To show youth workers how advertising creates a false sense of reality.


(Download False Reality overview as a PDF)

Leader Preparation

It is important first of all to do some background study on the nature of advertising, to be able to present clearly how, why, what, where, and on whom advertising focuses.

Also needed for this group are the following:

  • Clippings from a variety of magazine advertisements.
  • A short video with several advertisement spots edited together to highlight themes for discussion.
  • Copies of magazines for reference to different advertisements.
  • Supplies for designing advertisements-crayons, paper, posterboard, etc.

Group Building

Depending on the number of participants, divide the group into smaller groups of four or five. Give each group a specific product to sell (that is, car, cleaning products, food, soft drink, etc.). Each group is to develop their own advertisement to try to sell their particular product to the rest of the group. They can use any medium they want. Each group will have 15 minutes to complete their advertisement.

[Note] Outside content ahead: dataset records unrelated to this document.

First-principles data

| crystal | space group | case | observed | theory | remark | top zone-centre optical mode [cm-1] |
|---|---|---|---|---|---|---|
| HfZrGe2O8 | C222 | - | - | CHGNet 0.3.0 (machine-learned potential) | without LO-TO splitting | 818 |
| Pb3Si | P-4m2 | - | - | SevenNet-0 (machine-learned potential) | doubtful: it relaxed to a cell whose proportions differ from the given one's by over 8%; without LO-TO splitting | 223 |
| ordered In0.5Al0.5Sb | #156 | -1.2% (0001) biaxial strain | - | SevenNet-0 (machine-learned potential) | without LO-TO splitting | 278 |
| ordered Ta0.75Nb0.25Ir2 | #156 | - | - | PET-OMat-S (machine-learned potential) | without LO-TO splitting | 283 |
| ZnTlInO4 | #160 | - | - | DFT-PBE | without LO-TO splitting | 550 |
| α-quartz silica | - | uniaxial ε_[0001] = +2%, ε⊥ = 0 | unstrained SiO2 (P3221): highest zone-centre phonon = 1157 cm⁻¹ (1.5 K, infrared reflectivity fit) | DFT-PBEsol | without LO-TO splitting | 1146 |
| WS2 | - | sheet | - | GFN1-xTB (tight binding) | without LO-TO splitting | 450 |
| BiSbSTe2 | #160 | - | - | DFT (LDA) | without LO-TO splitting | 199 |
| calcium disulfide | #139 | - | - | DFT-PBE | without LO-TO splitting | 463 |
| As2Te2ClI | #156 | - | - | PET-OMAD-S+D3(BJ) (machine-learned potential) | without LO-TO splitting | 237 |
| rock-salt TiC | Fm-3m | -1% uniaxial strain along [001] | - | MACE-MPA-0 (machine-learned potential) | without LO-TO splitting | 487 |
| Pb2HfRuO6 | #12 | - | - | SevenNet-l3i5 (machine-learned potential) | without LO-TO splitting | 787 |
| indium monotelluride | - | atomically thin sheet | - | DFT (LDA) | without LO-TO splitting | 210 |
| Mo2P3F3 | #65 | - | - | DFT-PBE | without LO-TO splitting | 510 |
| La2TiGaO6 | #148 | - | - | SevenNet-l3i5 (machine-learned potential) | without LO-TO splitting | 648 |
| CuAl | #221 | - | - | EAM (force field) | without LO-TO splitting | 240 |
| STO | #194 | - | SrTiO3 (cubic perovskite, Pm-3m): highest zone-centre phonon = 544 cm⁻¹ (single crystal, 300 K, infrared ellipsometry) | PET-OMat-S (machine-learned potential) | without LO-TO splitting | 829 |
| 2H-copper indium oxide | - | - | CuInO2 (3-layer polytype, R-3m): highest zone-centre phonon = 678 cm⁻¹ (powder, Raman) | DFT-PBEsol | without LO-TO splitting | 704 |
| fluorite-type CoSi2 | Fm-3m | - | - | DFT-PBE | without LO-TO splitting | 332 |
| Ge2SeTe | P4/mmm | at 1.5 GPa | - | AM05 | without LO-TO splitting | 110 |
| TiRuIrAl | P4mm | +1.5% uniaxial strain along [001] | - | DFT-PBEsol | without LO-TO splitting | 405 |
| B2 ScRu | #221 | external pressure of 12 GPa | - | DFT-PBEsol | without LO-TO splitting | 247 |
| matlockite (PbFCl) | P4/nmm | -2.25% biaxial strain in the (001) plane | - | DFT (LDA) | without LO-TO splitting | 311 |
| ScTeCl | - | atomically thin sheet, uniaxial strain of +3.6% in the sheet plane, transverse to the shortest primitive vector | - | DFT-r2SCAN | without LO-TO splitting | 452 |
| half-Heusler TiCoAs | F-43m | - | - | r2SCAN+rVV10 | without LO-TO splitting | 296 |
| MgCdZn2S4 | #156 | - | - | DFT-PBE | without LO-TO splitting | 367 |
| Sr2SnMnO6 | P4/mmm | - | - | PET-OMat-S (machine-learned potential) | not the ground state; without LO-TO splitting | 742 |
| NbSi3C4 | #156 | - | - | GFN1-xTB (tight binding) | without LO-TO splitting | 814 |
| SnPBr | P3m1 | on the lattice of SnAsBr | - | DFT (LDA) | without LO-TO splitting | 296 |
| NiZnTi2O6 | #146 | - | - | rigid-ion Morse (force field) | without LO-TO splitting | 801 |
| rock-salt lead(II) sulfide | - | - | highest zone-centre phonon = 65 cm⁻¹ (at 300 K) | optB86b-vdW | without LO-TO splitting | 73 |
| CdZnSSe | R3m | - | - | MACE-MPA-0+D3(BJ) (machine-learned potential) | without LO-TO splitting | 293 |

When all groups are finished, have them present their advertisements to the group (to the best of their ability, depending on medium they choose; for example, a video presentation would be performed as a skit). After the groups finish their presentations, have them explain why they did certain things in their advertisements.

Group Presentation

A lead-in reminder of the topic (advertising manipulating one’s sense of reality) should be given as you move into the following segments:

  • Present a collage of clippings of ads from magazines.
  • Follow with a 5-10 minute video with clippings from ads that appear on television.

Group Discussion

Following are the questions to be covered during the group discussion:

  • What general message does each advertisement communicate?
  • What lifestyle do these advertisements present and how is that lifestyle attained?
  • Are there any positive messages coming from the advertisements? If so, what?
  • Are there any negative messages being given from these ads? If so, what?
  • How do these ads affect you? How do they affect adolescents who see them?


The values that most advertisements in society today exhalt are wealth, attractiveness, fitness, good fashion…to be a valuable part of humanity. Youth workers need to be aware of these messages and learn how to process them individually and corporately.

Evaluation and Follow-Up

  • Ask the participants to list the names of the magazines that adorn their home and make note of the lifestyle those magazines promote.
  • Encourage them to investigate their own wardrobes to identify the brand names of clothing they own. How many of those brands are advertised in the magazines and on TV?
  • Ask each group member, upon careful reflection on the things they buy and why they buy them, to give an honest report on how much advertising affects their own personal views and lifestyles.


  1. This exercise will raise the awareness of the messages communicated through advertising. With this information, participants will be able to see how much of who they are is often influenced by advertising.
  2. Youth workers need to discuss with kids the ways in which ads can be detrimental.
  3. When a youth professional recognizes that a person has been falsely driven by advertising, he or she should work with that individual to address those falsehoods.
  4. This exercise can easily be adapted to kids. Help them understand materialism and how it can control their lives, their money, and their total being.